Resentment is an indicator that you've done something good for the wrong reason. It's presence in your heart should prompt you to examine your motives.
I gave up all these evenings but the person never changed. Did you do it for that person?
I've accrued all this debt and can't find a full time position. Is that why you did it?
I gave up a full ride to business school, and now my ministry is anonymous. Did you do it for recognition?
I moved here to start this church, and now it doesn't seem to be growing. Is that why you moved?
The only good reason to sacrifice in ministry is because you're compelled to obey the one you love. When you're in love, sacrifice isn't sacrifice. It's a delight.

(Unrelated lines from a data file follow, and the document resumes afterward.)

{"compound": "amorphous InGaZnO_x (In/Ga/Zn molar ratio 5/1/6)", "system": "O atom (bonded to 1 In, 1 Ga and 2 Zn; 2.64 Å from the defect) at an O vacancy holding two H (charge +2; as one H on metal and a hydroxyl; the missing O was bonded to 1 In, 1 Ga and 1 Zn; nearest metals Zn at 1.7 Å, Ga at 2.0 Å, In at 2.8 Å, Zn at 3.3 Å and Zn at 3.3 Å)", "method": "DFT-r2SCAN", "remark": "not checked against measurements; a learned potential made the glass; without the cell's charged background, about 0.2 eV higher per unit of positive charge; with the core hole its sign may differ", "initial-state O 1s binding-energy shift (relative to its element's mean in the defect-free film) [eV]": 0.52, "initial-state O 1s binding-energy shift (relative to the same atom without the defect) [eV]": 0.29}
{"compound": "InGaZnO4 (amorphous, low density, 5.53 g/cm³)", "system": "O atom (bonded to 2 In, 1 Ga and 1 Zn; 3.48 Å from the defect) at an O vacancy holding one H (charge +1; as H on metal; the missing O was bonded to 3 In and 1 Ga; nearest metals Ga at 1.9 Å, In at 2.3 Å, In at 2.4 Å, In at 2.5 Å and In at 3.0 Å)", "method": "DFT-r2SCAN", "remark": "not checked against measurements; a learned potential made the glass; without the cell's charged background, about 0.2 eV higher per unit of positive charge; with the core hole its sign may differ", "initial-state O 1s binding-energy shift (relative to its element's mean in the defect-free film) [eV]": 0.29, "initial-state O 1s binding-energy shift (relative to the same atom without the defect) [eV]": -0.04}
{"compound": "glassy Ga2O3", "system": "O atom (bonded to 3 Ga; 2.68 Å from the defect) at interstitial H (charge -1; as a hydroxyl; nearest metals Ga at 2.4 Å, Ga at 2.5 Å, Ga at 2.5 Å, Ga at 2.6 Å and Ga at 2.7 Å)", "method": "DFT-r2SCAN", "remark": "not checked against measurements; a learned potential made the glass; metals trap two of the electrons, and in HSE06 such forms are almost never as stable as charge +1; includes a lasting rearrangement of the glass; without the cell's charged background, about 0.2 eV higher per unit of positive charge; with the core hole its sign may differ", "initial-state O 1s binding-energy shift (relative to its element's mean in the defect-free film) [eV]": 0.39, "initial-state O 1s binding-energy shift (relative to the same atom without the defect) [eV]": -0.31}
{"compound": "amorphous ternary oxide containing indium and zinc in a mole ratio of 1 to 3", "system": "O atom (bonded to 1 In and 2 Zn; to 1 In and 3 Zn without the defect; 3.18 Å from the defect) at an O vacancy (charge +2; the missing O was bonded to 1 In and 3 Zn; nearest metals Zn at 1.9 Å, In at 2.6 Å, Zn at 2.7 Å, Zn at 2.7 Å and Zn at 3.1 Å)", "method": "DFT-r2SCAN", "remark": "not checked against measurements; a learned potential made the glass; without the cell's charged background, about 0.2 eV higher per unit of positive charge; with the core hole its sign may differ", "initial-state O 1s binding-energy shift (relative to its element's mean in the defect-free film) [eV]": -0.26, "initial-state O 1s binding-energy shift (relative to the same atom without the defect) [eV]": 0.15}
DFT (PBE) gives Bi₃Zr₅As (P6₃/mcm) an average DOS within approximately ±0.4 eV of the Fermi level of 0.619 states/eV per atom. revPBE gives WMo6C7 (Cm) (-2% biaxial strain in the (100) plane) an average DOS within approximately ±0.4 eV of the Fermi level of 0.213 states/eV per atom. DFT (PBE) predicts that Fe3PtPdNi (Amm2) (-0.8% uniaxial strain along [100]) has an average DOS within approximately ±0.4 eV of the Fermi level of 0.773 states/eV per atom, a spin polarization around the Fermi energy of -50.41 %, a maximum site-projected spin moment of 2.905 μ_B, a strain energy of 0.705 meV per atom and a uniaxial stress σ (positive in tension) of -2.059 GPa. DFT (PBEsol) gives Ti₆CN₅ (P2/m) an average DOS within approximately ±0.4 eV of the Fermi level of 0.376 states/eV per atom. DFT (PBEsol) predicts that SnInTa₂S₄ (P6̄m2) (+0.75% uniaxial strain along [0001]) has an average DOS within approximately ±0.4 eV of the Fermi level of 0.348 states/eV per atom, a strain energy of 0.517 meV per atom and a uniaxial stress σ (positive in tension) of 1.134 GPa. rev-vdW-DF2 predicts that WTaTiN₃ (Pm) (at 1.5 GPa) has an average DOS within approximately ±0.4 eV of the Fermi level of 0.202 states/eV per atom. DFT (PBE) gives TaNbN₂ (P6̄m2) (-1.5% biaxial strain in the (0001) plane) (remark: doubtful) an average DOS within approximately ±0.4 eV of the Fermi level of 0.174 states/eV per atom. r2SCAN meta-GGA gives TaSi5C6 (P3m1) an average DOS within approximately ±0.4 eV of the Fermi level of 0.177 states/eV per atom. LAK gives W3VSi8 (C2/m) an average DOS within approximately ±0.4 eV of the Fermi level of 0.226 states/eV per atom. DFT (PBEsol) gives ZnNi₂La (P6₃/mmc) (-1.2% biaxial strain in the (0001) plane) an average DOS within approximately ±0.4 eV of the Fermi level of 0.617 states/eV per atom, a strain energy of 2.814 meV per atom and a mean in-plane stress (negative in compression) of -2.296 GPa. r2SCAN meta-GGA gives Cr₃P (I4̄2m) an average DOS within approximately ±0.4 eV of the Fermi level of 0.984 states/eV per atom. DFT (PBEsol) gives PbSiGe₂ (P3m1) (on the lattice of SnSiGe2) an average DOS within approximately ±0.4 eV of the Fermi level of 0.158 states/eV per atom. r2SCAN meta-GGA gives FeCuMg₁₄O₁₆ (P4/mmm) an average DOS within approximately ±0.4 eV of the Fermi level of 0.091 states/eV per atom and a maximum site-projected spin moment of 3.692 μ_B. DFT (PBEsol) predicts that Nb₄TiZrN₆ (C2) (+0.8% biaxial strain in the (001) plane) has an average DOS within approximately ±0.4 eV of the Fermi level of 0.410 states/eV per atom, a strain energy of 1.933 meV per atom and a mean in-plane stress (negative in compression) of 3.608 GPa. PBE+D3(BJ) predicts that Pt₄S₃Se₃Te₂ (Pm) (+3% uniaxial strain along [100]) (remark: doubtful) has an average DOS within approximately ±0.4 eV of the Fermi level of 0.252 states/eV per atom. DFT (PBE) gives Ni₄YBa₂O₈ (Cmmm) an average DOS within approximately ±0.4 eV of the Fermi level of 0.581 states/eV per atom, a spin polarization around the Fermi energy of -30.87 % and a maximum site-projected spin moment of 0.385 μ_B. DFT (PBE) predicts that MoWNb₂Se₈ (Pmm2) (-2.25% uniaxial strain along [001], other dimensions held) (remark: doubtful: the average over energy may be far from the value at the Fermi level itself, and can even change the other way) has an average DOS within approximately ±0.4 eV of the Fermi level of 0.467 states/eV per atom. DFT (PBE) gives HfWSTe₃ (P3̄m1) (on the lattice of WMoSTe3) an average DOS within approximately ±0.4 eV of the Fermi level of 0.467 states/eV per atom. DFT-LDA gives CsK2 (P63/mmc) (-2% biaxial strain in the (0001) plane) an average DOS within approximately ±0.4 eV of the Fermi level of 0.825 states/eV per atom and a mean in-plane stress (negative in compression) of -0.171 GPa. r2SCAN meta-GGA predicts that HfMo2N3 (P-3m1) has an average DOS within approximately ±0.4 eV of the Fermi level of 0.342 states/eV per atom. DFT (PBEsol) gives NiCoSi₄ (C2/m) (+3% uniaxial strain along [001], other dimensions held) an average DOS within approximately ±0.4 eV of the Fermi level of 0.213 states/eV per atom. DFT-LDA gives Cu2SSe (P3m1) (+0.75% biaxial strain in the (0001) plane) an average DOS within approximately ±0.4 eV of the Fermi level of 0.308 states/eV per atom, a strain energy of 1.062 meV per atom and a mean in-plane stress (negative in compression) of 1.489 GPa. DFT (PBEsol) gives TaGeSi (Pmc2₁) an average DOS within approximately ±0.4 eV of the Fermi level of 0.419 states/eV per atom. PBE+D3 predicts that AuIn (P3m1) (-1% biaxial strain in the (0001) plane) has an average DOS within approximately ±0.4 eV of the Fermi level of 0.339 states/eV per atom.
Within r2SCAN meta-GGA, PdAg₂Cu₃Sn₂ (Pm) is found to have a volume of 16.1 Å³ per atom. Within DFT (PBE), CoNiAl (I4mm) (+1.5% uniaxial strain along [110]) is found to have a volume of 11.7 Å³ per atom. Cd4Zn2S5Te (P3m1) (at 1 GPa) was studied in r2SCAN+D3(BJ), where its volume equals 24.1 Å³ per atom. TiGeC2 (P63mc) (at 6 GPa) was studied in DFT (PBE), where its volume equals 12.4 Å³ per atom. Fe2NiSi (F-43m) (at 5 GPa) was studied in PET-OMat-S (machine-learned potential), where its volume equals 10.9 Å³ per atom. Sr₂NdIn (Fm-3m) was studied in DFT (PBE), where its volume equals 37.9 Å³ per atom. ordered Ta₀.₂₅Nb₀.₇₅P (C2) (-1.5% biaxial strain in the (010) plane) was studied in PET-OMAD-S (machine-learned potential), where its volume equals 15.3 Å³ per atom. Within PET-OMat-S (machine-learned potential), SrSnO₃ (Imma) (+2.4% uniaxial strain along [100]) is found to have a volume of 14.0 Å³ per atom. When unstrained SrSnO3 (Pnma) is measured, the volume is 13.07 Å³/atom (diffraction). Within DFT (PBEsol), Au₂PdSn (Fm-3m) is found to have a volume of 17.5 Å³ per atom. Within DFT (PBE), Cs2RbInF6 (Fm-3m) is found to have a volume of 22.5 Å³ per atom. rock-salt YN (Fm-3m) was studied in DFT (PBE), where its volume equals 14.8 Å³ per atom. As measured, it has a volume of 14.50 Å³/atom (diffraction). ZrS₂ (P-3m1) was studied in CHGNet 0.3.0+D3(BJ) (machine-learned potential), where its volume equals 22.8 Å³ per atom. YScSi2O7 (C2/m) was studied in DFT (PBE), where its volume equals 12.5 Å³ per atom. Within PET-OMAD-S (machine-learned potential), WMo₂C₃ (P-6m2) (at 6 GPa) is found to have a volume of 10.0 Å³ per atom. beta-LiAl (Fd-3m) was studied in DFT (PBEsol), where its volume equals 15.9 Å³ per atom. Within SevenNet-l3i5 (machine-learned potential), tetragonal rutile SnO₂ (-1% biaxial strain in the (001) plane) is found to have a volume of 12.5 Å³ per atom. When unstrained SnO2 (P42/mnm) is measured, the volume is 11.92 Å³/atom (diffraction).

Leah and I have talked alot about this, because resentment can often show up in the heart of a spouse. It's a powerful thing for me to tell Leah that God wants us to make a particular sacrifice. But if she doesn't sense God in it for herself, she will most likely go along with me out of duty. After all, who wants to stand in the way of God's will. And if we're not careful, she'll grow to resent the very sacrifices I thought God was leading us to make.
Sacrifice is good. And when it's done as a relational response to God's loving call it is a beautiful thing. Just make sure He's the one inspiring it. Otherwise you'll wake up one day and resent the very thing for which you've sacrificed so much.
By the way, if you've developed a resentful heart, there is an atidote. It's a grateful heart. Gratefulness trumps resentment.
Have you sacrificed for God? Then I guarantee He's given up even more for you.